Watch Out For …a committee to once again be employed by the coaching staff. The Blazers feature a lot of similar parts, and no one stud to spearhead the running game. In a pro-style offense that aims to soften opposing defenses on the ground, look for at least three of the primary backs to earn at least 75 carries in the fall.
Strength: Power runners. Yeah, Franklin, the main threat on the ground, is more of a shifty operator, but behind him are three very physical Blazers, who can all keep drives alive on short-yardage plunges. Coles, Jackson and Reaves each tip the scales at no less than 210 pounds, good news for an attack that has had recent problems on third downs.
Weakness: A bona fide feature back. Who on this roster can be ridden 20-25 times a game? Is it Franklin who has never toted the ball more than 17 times in a contest? How about Reaves, who is still rehabbing an injury? Even in a shared backfield, UAB needs to determine who can be leaned on, week-in and week-out.

(TASK PROMPT) Please list the surnames of all the players mentioned in the text about the Blazers' running backs, giving each name once and in order of first appearance.

(EXERCISE DATA)
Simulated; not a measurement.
{"formula": "Li6Si2O7", "space_group": "P-42_1m", "property": "Bader charges", "method": {"name": "r²SCAN, with Bader's analysis of the density", "program": "our DFT code", "known_error": "In our tests on over 100 crystals, our DFT code's and VASP's mean charges of an element differed by 0.01 e in the median, and by about 0.3 e at most, in perchlorates, where our DFT code's match a calculation with all the electrons."}, "notes": ["A Bader charge is not an oxidation state: in a salt it's usually smaller, and in an alloy it also counts how the atoms share the space.", "Our own script averages the atoms' charges, and gives any maximum of the density on a bond between two like atoms of a non-metal or metalloid to those atoms.", "The remaining notes are on the crystal's structure and ground state.", "The gap in r²SCAN is typically 20 to 30% too narrow, by our tests."], "values": {"mean_charges_e": {"Li": 0.9, "Si": 3.3, "O": -1.71}, "mean_basin_volumes_Å3": {"Li": 3.1, "Si": 2.8, "O": 17.0}}, "structure": {"cell": {"a": 7.693, "c": 4.83}, "sites": [["Li", "4e", 0.1109, 0.6109, 0.1854], ["Li", "8f", 0.0827, 0.136, 0.2036], ["Si", "4e", 0.3558, 0.8558, 0.3212], ["O", "2c", 0, 0.5, 0.8157], ["O", "4e", 0.3692, 0.8692, 0.656], ["O", "8f", 0.0985, 0.1635, 0.7897]], "relaxed_in": "r²SCAN", "starting_structure": "a measured one from the Crystallography Open Database"}, "ground_state": {"method": "r²SCAN", "program": "our DFT code", "energy_above_hull_meV_per_atom": 16, "magnetic_order": "none"}, "run_times": {"this_property": ["Our DFT code, r²SCAN single point with Bader charges (30 atoms, 128 k-points): 29 s on 4 vCPUs (AMD EPYC)."]}}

(FINISHED EXERCISE) Franklin, Coles, Jackson, Reaves